Stasis – At Peace

While I was wandering around London last weekend, I had the time to do some thinking about the whole ‘not feeling the need to move on’ thing, which was much-needed.

There’s a lot of reasons for not feeling the need to move on at the moment, as I’ve written about already. I won’t bother with all those again, because this one is actually something else, something I hadn’t really looked into massively.

Basically, at the moment I’m really quite content with life and how it’s shaping up.

That has it’s good and bad aspects, for sure. Obviously it’s good that I’m content, that I’m at peace with things, and not yearning for change. It’s not something I’m massively familiar with, it’s all quite new, but I’m not going to complain.

On the downside, it also means I’m not feeling a huge level of urgency about things – certainly not for moving, but also with life in general. It’s kind-of all steady at the moment, which is fine for the time being. I don’t know that I want it to stay like that long-term though.

I am a lot less angry and irritable, though – and that’s primarily a good thing. I’ve noticed, looking back, how much D4D™ has changed over that time, looking back to when I started vs now. Life’s a lot calmer – but it’s also quite a lot duller.

Sure, people still piss me off. Life still pisses me off. But it seems (at the moment) to wash off again pretty quickly. I don’t feel the need to rant, to vent things out when I do get pissed off. (Well, not as much, anyway) But that also makes D4D™ less ranty, less annoyed, and somehow less amusing – both for me, and for anyone else still reading this rubbish.

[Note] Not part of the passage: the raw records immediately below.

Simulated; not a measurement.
{"formula": "Cs2PdRh2S4", "space_group": "Fmmm", "property": "band gap", "method": {"name": "HSE06, without phonons or spin–orbit coupling", "program": "dft", "known_error": "In our one test on a magnet of a 4d or 5d metal HSE06's gap was about 2 eV wider than the measured one, and in 44 magnetic insulators of 3d metals it missed by 0.7 eV on average."}, "notes": ["Whether the gap is direct is judged in the zone of the magnetic cell, which is twice as large as the crystal's primitive cell and folds its bands.", "An atomic sphere holds only a third to three quarters of a 4d or 5d ion's spin.", "The remaining notes are on the crystal's structure and ground state.", "r²SCAN+rVV10 can choose the wrong magnetic order, or give one to a crystal that really has none."], "caution": "Some of these results are doubtful; see the notes after them.", "values": {"band_gap_eV": 1.26, "gap_type": "indirect, but nearly direct", "least_direct_gap_eV": 1.28, "sizes_of_the_largest_moments_within_atomic_spheres_μB": {"Rh": 0.71}}, "structure": {"cell": {"a": 6.044, "b": 10.585, "c": 14.293}, "sites": [["Cs", "8i", 0, 0, 0.3379], ["Pd", "4a", 0, 0, 0], ["Rh", "8e", 0.25, 0.25, 0], ["S", "16m", 0, 0.1674, 0.1085]], "relaxed_in": "r²SCAN+rVV10", "starting_structure": "a calculated one from the Open Quantum Materials Database"}, "ground_state": {"method": "r²SCAN+rVV10", "program": "dft", "energy_above_hull_meV_per_atom": 28, "band_gap_eV": 0.23, "magnetic_order": "antiferromagnetic", "kind_of_order_is_decided_in_this_method": false}, "notes_on_the_results": {"notes": ["HSE06 can hold up moments and open a false gap in a compound of a 4d or 5d metal that is really a metal, as many ruthenates and molybdates are.", "The remaining notes are on the crystal's structure and ground state.", "The magnetic order is undecided, since the lowest states are too close to rank with confidence.", "Calculated moments can open a gap as narrow as this crystal's in one that is really a metal, as r²SCAN's do in TaSe₂, though a real gap may also be wider.", "The ground state leaves out spin–orbit coupling, which is strong on Rh, and can change or remove the moments, and with them the order and any gap."]}, "run_times": {"this_property": ["HSE06 single point with band energies, 3 runs (18 atoms, 24 k-points, spin-polarised): from 35 s (bands at 5 k-points) to 2.1 min (bands at 8 k-points) on 16 vCPUs, summing to 3.9 min."]}}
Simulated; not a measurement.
{"material": "amorphous CaO on InP", "family": "amorphous insulators on silicon, germanium and other cubic channels", "design": {"channel": "InP", "host": "Ca", "guest": null, "share": 0.3, "nitrogen": 0}, "what": "one periodic stack of amorphous CaO and InP(001), with two interfaces", "formula": "Ca77In48O89P40", "method": "A stack is periodic, with two abrupt interfaces on InP(001), and has no native oxide, interlayer, hydrogen or fixed charge. Both of the channel's faces end in In. The insulator has just enough extra anions to take the electrons of the faces' cut bonds. The insulator was melted and quenched between the faces by the learned potential PET-MAD, with every mass set to 25 u, under restraints that keep the channel whole, its back bonds free of anions, the anions apart and the film unpolarised. Then r²SCAN relaxed it for up to about eight steps at one k-point, with the channel's inner planes held, and lined up the two sides by the potentials at their atoms. The insulator's edges are medians over 6 cells of the glass alone, which PET-MAD quenched and r²SCAN relaxed. They are from PBE0 with 1/ε∞ of exact exchange, in one snapshot of PET-MAD's zero-point and 300 K vibrations. The channel's edges are HSE06's at r²SCAN's lattice, with the valence edge raised as spin–orbit coupling raises r²SCAN's. The code is our DFT code, but for the channel's lattice and spin–orbit shift and the glass's ε∞, which are VASP's.", "check_against_measurements": {"summary": "This method failed its check, against internal photoemission from one group on 12 channels and photoemission from seven groups on silicon. Between channels, a change in the insulator's conduction 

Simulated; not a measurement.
{"step": "C2H2* → CHC* + H*", "face": "Mo(110)", "about": "Part of a network of reactions for the thermal atomic layer deposition of Mo on itself. The slab was cut from the crystal at rev-vdW-DF2's lattice (a = 3.149 Å), and is 6.7 Å thick, with its lowest 50% of atoms held. In rev-vdW-DF2's tests of this slab with Cl, CO and an adatom, a finer k-mesh than the energies' moved an energy of adsorption by up to 0.03 eV (1.5%), a wider cell (where the site was the same) by 0.02 eV (0.8%), and more held layers by 0.02 eV (0.9%), where the percentages are of those energies' mean size. ", "method": "Plane-wave PAW DFT in our DFT code. rev-vdW-DF2 made the structures and vibrations, from starts that learned potentials proposed, and r²SCAN+rVV10, optB88-vdW and RPBE are single points on those structures. optB88-vdW is close kin to rev-vdW-DF2, so their agreement shows little, and RPBE has no dispersion, so it binds large fragments too weakly. A star marks what is adsorbed. Each fragment is alone in its cell on a clean face, where a film that grows is crowded and rough. Energies are electronic, with no zero-point energy unless they say so. The slab is Mo64, with its lowest 32 atoms held, in a cell of 1.12 nm² by 22.5 Å, with a dipole correction. Its k-mesh is 2×2 shifted for structures and 3×3 for energies, which are extrapolated from a Gaussian smearing of 0.2 eV. Each energy had a search for lower electronic states. rev-vdW-DF2's also tested for a magnet, and the other methods have spin only where it found one. Reactants and products are each at their lowest found, and apart, from runs that aren't among those timed here. Free molecules and solids were relaxed in rev-vdW-DF2 too, in cells and meshes of their own, and each method has one cutoff for them and the slab. Atoms count as bonded within 1.22 times the sum of their covalent radii plus 0.1 Å, and hollows of different stacking aren't told apart.", "search": "The learned potential PET-MAD began 18 scans and 40 guesses with the bonds half made, and refined the lowest, which it also tried at 24 other places. Another learned potential climbed from 32 copies of the lowest tops. DFT tried 2 of the lowest paths, and a lower one may exist. Moves between sites and conformers are taken to be faster than the step. One calculator jumped between all these structures, which is the likely cause of any warning on its trajectory's energy.", "known_errors": ["Against 15 barriers of small molecules on Ru, Rh, Ir and NiAl, derived from measurements (three are those of functionals that match molecular beams, one of them RPBE), the mean absolute error was 0.41 eV (46% of the mean size) in rev-vdW-DF2, 0.50 (55%) in r²SCAN+rVV10, 0.35 (39%) in optB88-vdW and 0.16 (18%) in RPBE. On average rev-vdW-DF2 put the 7 from the gas 0.56 eV (77%) too low, the 5 splittings on the surface 0.29 eV (31%) too low and the 3 recombinations 0.28 eV (22%) too high. In rev-vdW-DF2, 29 differences between them of over 0.2 eV (0.87 on average) were 58% off, and 86% had the right sign. So rev-vdW-DF2 missed our pass mark (0.2 eV and 25%, with differences under 50% off and 85% right in sign). RPBE met it. Trends between faces are barely tested. No measured case had a halogen, a precursor or a large ligand, or was on Mo or a silicide.", "A random 162 steps were searched again on PET-MAD alone, about three times as hard and from another seed. In rev-vdW-DF2 its top was over 0.1 eV lower (about 14% of a typical barrier) in 24, and that much higher in 11. Only 10 of the lower ones were converged saddles that lead to the products, and those were at most 0.5 eV lower.", "As a test of the program alone, VASP made r²SCAN+rVV10 single points on the same structures for 83 steps of smaller fragments without spin. Its barriers differed from our DFT code's by a mean 0.003 eV (0.5% of their mean size), and by at most 0.01."], "outcome": "The top is a saddle that was converged on DFT's forces, with a negative curvature along its mode. DFT relaxations from its two sides gave the structures before and after it.", "top_above_the_reactants_eV": {"rev-vdW-DF2": 1.07, "r²SCAN+rVV10": 1.12, "optB88-vdW": 1.1, "RPBE": 1.12, "range": "0.05 eV, 5% of their mean size (0.05 eV without RPBE)"}, "top_above_the_free_molecule_eV": {"rev-vdW-DF2": -3.06, "r²SCAN+rVV10": -3.34, "optB88-vdW": -2.88, "RPBE": -2.3, "range": "1.04 eV, 36% of their mean size (0.46 eV without RPBE)", "signs": "agree"}, "reaction_energy_eV": {"rev-vdW-DF2": -0.03, "r²SCAN+rVV10": -0.08, "optB88-vdW": -0.01, "RPBE": 0.01, "range": "0.09 eV, of values near zero (0.07 eV without RPBE)", "signs": "too near zero to tell"}, "rates": {"about": "By transition-state theory, at kT/h over the highest in free energy of the top and the two sides, with no tunnelling, diffusion or count of equivalent paths. Where two fragments meet, a constant is per site, and is to be multiplied by both coverages. The adsorbate's atoms vibrate harmonically on a rigid slab, with imaginary modes and those under 50 cm⁻¹ raised to that, which understates the entropy of what is loosely bound.", "°C": [200, 300, 400], "forward": {"rev-vdW-DF2_zero_point_change_to_the_top_eV": -0.17, "rev-vdW-DF2_prefactor_over_the_top_at_300_°C_per_s": "1.6e+13", "log10_rate_constant_per_s": {"rev-vdW-DF2": [3.5, 5.3, 6.5], "r²SCAN+rVV10": [3.0, 4.8, 6.1], "optB88-vdW": [3.2, 5.0, 6.3], "RPBE": [3.0, 4.9, 6.2], "range": [0.5, 0.5, 0.4], "range_without_RPBE": [0.5, 0.5, 0.4]}}, "backward": {"rev-vdW-DF2_zero_point_change_to_the_top_eV": -0.06, "rev-vdW-DF2_prefactor_over_the_top_at_300_°C_per_s": "1.9e+13", "log10_rate_constant_per_s": {"rev-vdW-DF2": [2.0, 4.1, 5.5], "r²SCAN+rVV10": [1.0, 3.2, 4.8], "optB88-vdW": [1.9, 4.0, 5.4], "RPBE": [2.0, 4.1, 5.5], "range": [1.0, 0.9, 0.7], "range_without_RPBE": [1.0, 0.9, 0.7]}}, "from_the_gas": {"about": "Of an ideal gas that is trapped at every collision, and then either leaves or takes this step, on 15 sites a nm².", "collisions_per_site_and_s_at_10_Pa": [16000.0, 14000.0, 13000.0], "log10_chance_per_collision": {"rev-vdW-DF2": [0.0, 0.0, 0.0], "r²SCAN+rVV10": [0.0, 0.0, 0.0], "optB88-vdW": [0.0, 0.0, 0.0], "RPBE": [0.0, 0.0, 0.0], "range": [0.0, 0.0, 0.0], "range_without_RPBE": [0.0, 0.0, 0.0]}}}, "in_rev-vdW-DF2": {"apart": {"C2H2*": "C to 3 Mo (×2)", "CHC*": "C to 3 Mo (×2)", "H*": "H to 3 Mo"}, "along_the_path": {"before": {"eV_against_the_top_on_the_structures_mesh": -1.1, "parting_C1–H2_Å": 1.1, "bonded": "C to 3 Mo (×2)"}, "top": {"eV_against_the_top_on_the_structures_mesh": 0.0, "parting_C1–H2_Å": 1.69, "bonded": "C to 3 Mo (×2); H to 1 Mo"}, "after": {"eV_against_the_top_on_the_structures_mesh": -1.1, "parting_C1–H2_Å": 3.24, "bonded": "C to 3 Mo (×2); H to 3 Mo"}}, "at_the_top": {"bonds_to_the_slab_Å": {"C1–Mo(s)": [2.0, 2.16, 2.17], "H2–Mo(s)": [1.81], "C3–Mo(s)": [2.23, 2.34, 2.34]}, "own_bonds_Å": {"C1–C3": 1.4, "C3–H4": 1.1}, "bader_charge_e": -1.33, "bader_charges_e": {"C1": -0.74, "H2": -0.13, "C3": -0.54, "H4": 0.08}, "work_function_eV": {"clean": 4.84, "with_it": 4.7}, "d_band_centre_of_the_bonded_atoms_when_clean_eV": -0.21, "largest_move_of_a_slab_atom_Å": 0.18, "wavenumbers_cm-1": "1006i 246 318 343 433 438 534 714 935 1252 1556 2973", "structure_Å": "C1 0.00 0.00 1.28; H2 -1.27 0.91 1.93; C3 1.11 -0.78 1.61; H4 1.43 -1.01 2.64; Mo(s) 1.52 0.89 0.02; Mo(s) -0.33 -1.73 0.02; Mo(s) -1.33 0.94 0.12; Mo(s) 2.44 -1.72 0.09"}}, "notes": ["No barrier was sought between the gas and its adsorbed state."], "run_times": ["a search for a fragment's poses with the learned potential PET-MAD (68 atoms): 90 s on 16 vCPUs (AMD EPYC).", "a search for a step's saddles with the learned potential PET-MAD (68 atoms): 250 s on 16 vCPUs (AMD EPYC).", "rev-vdW-DF2 search for a saddle and its ends in our DFT code, with the learned potential PET-MAD choosing the steps (68 atoms): 406 s on 16 vCPUs (AMD EPYC).", "rev-vdW-DF2 relaxation of a slab in our DFT code (64 atoms): 29 s on 16 vCPUs (AMD EPYC).", "rev-vdW-DF2 single point on a slab in our DFT code, with a search for lower electronic states, 3 runs (64 to 68 atoms): 19 to 242 s each on 16 vCPUs (AMD EPYC).", "r²SCAN+rVV10 single point on a slab in our DFT code, with a search for lower electronic states, 2 runs (64 to 68 atoms): 115 to 123 s each on 16 vCPUs (AMD EPYC).", "optB88-vdW single point on a slab in our DFT code, with a search for lower electronic states, 2 runs (64 to 68 atoms): 36 to 37 s each on 16 vCPUs (AMD EPYC).", "RPBE single point on a slab in our DFT code, with a search for lower electronic states, 2 runs (64 to 68 atoms): 32 to 36 s each on 16 vCPUs (AMD EPYC).", "searches for saddles and their ends with a learned potential, and not DFT (68 atoms): 12 s on one shared H100.", "rev-vdW-DF2 force constants of an adsorbate by finite differences in our DFT code (68 atoms): 256 s on 16 vCPUs (AMD EPYC)."]}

It also goes some way to explaining (I realised) why I’m having problems getting going on some of the writing ideas. I’m not angry enough, not needing to vent out onto keyboard/paper. I need to find another way to do things, which may take time. We’ll see.

All told it’s a good thing, a sign of positive change – but it’s also going to have some knock-on effects, requiring some though and some further changes. That’ll take some time, and some sounding out of options. But it’s all good, and all entertaining.


2 Comments on “Stasis – At Peace”

  1. Blue Witch says:

    Yes.

    But, for me it’s also about being far too aware of how much data is mined, even when writes quite anonymously.

    Many of the consumer hassles I have are very unique, and while I’d love to rant about them en blog, I know that there are (at least) two central databases of ‘problem customers’ (not ‘customers with problems’ who don’t give up on ensuring they get their legal rights). And I choose not to let companies gang up on me by putting it all together electronically.

    I don’t know how the existence of these databases haven’t been exposed by consumer media programmes – or how they can exist, but they do.

  2. Lyle says:

    I suspect a lot of that is more from data-mining the main comment websites, TripAdvisor, Amazon etc. – and the amazing willingness of most people to not use pseudonyms (or always use the same identifiers, including email etc.) that allow them to be correlated into ‘who’s a problem’.

    However, they do hit an issue when faced with a BW or a Lyle, where the details are pseudonuymous and not matched to an identified name etc.
    (On that subject, have you noticed the way Domain registrations now say “we must be able to validate this information”, in an effort to have that identity attached? ’tis interesting)

    As such, I doubt you or I would be on the lists in that context – although as you say, why bother giving them one reference point that could correlate with multiple companies/organisations/complaints?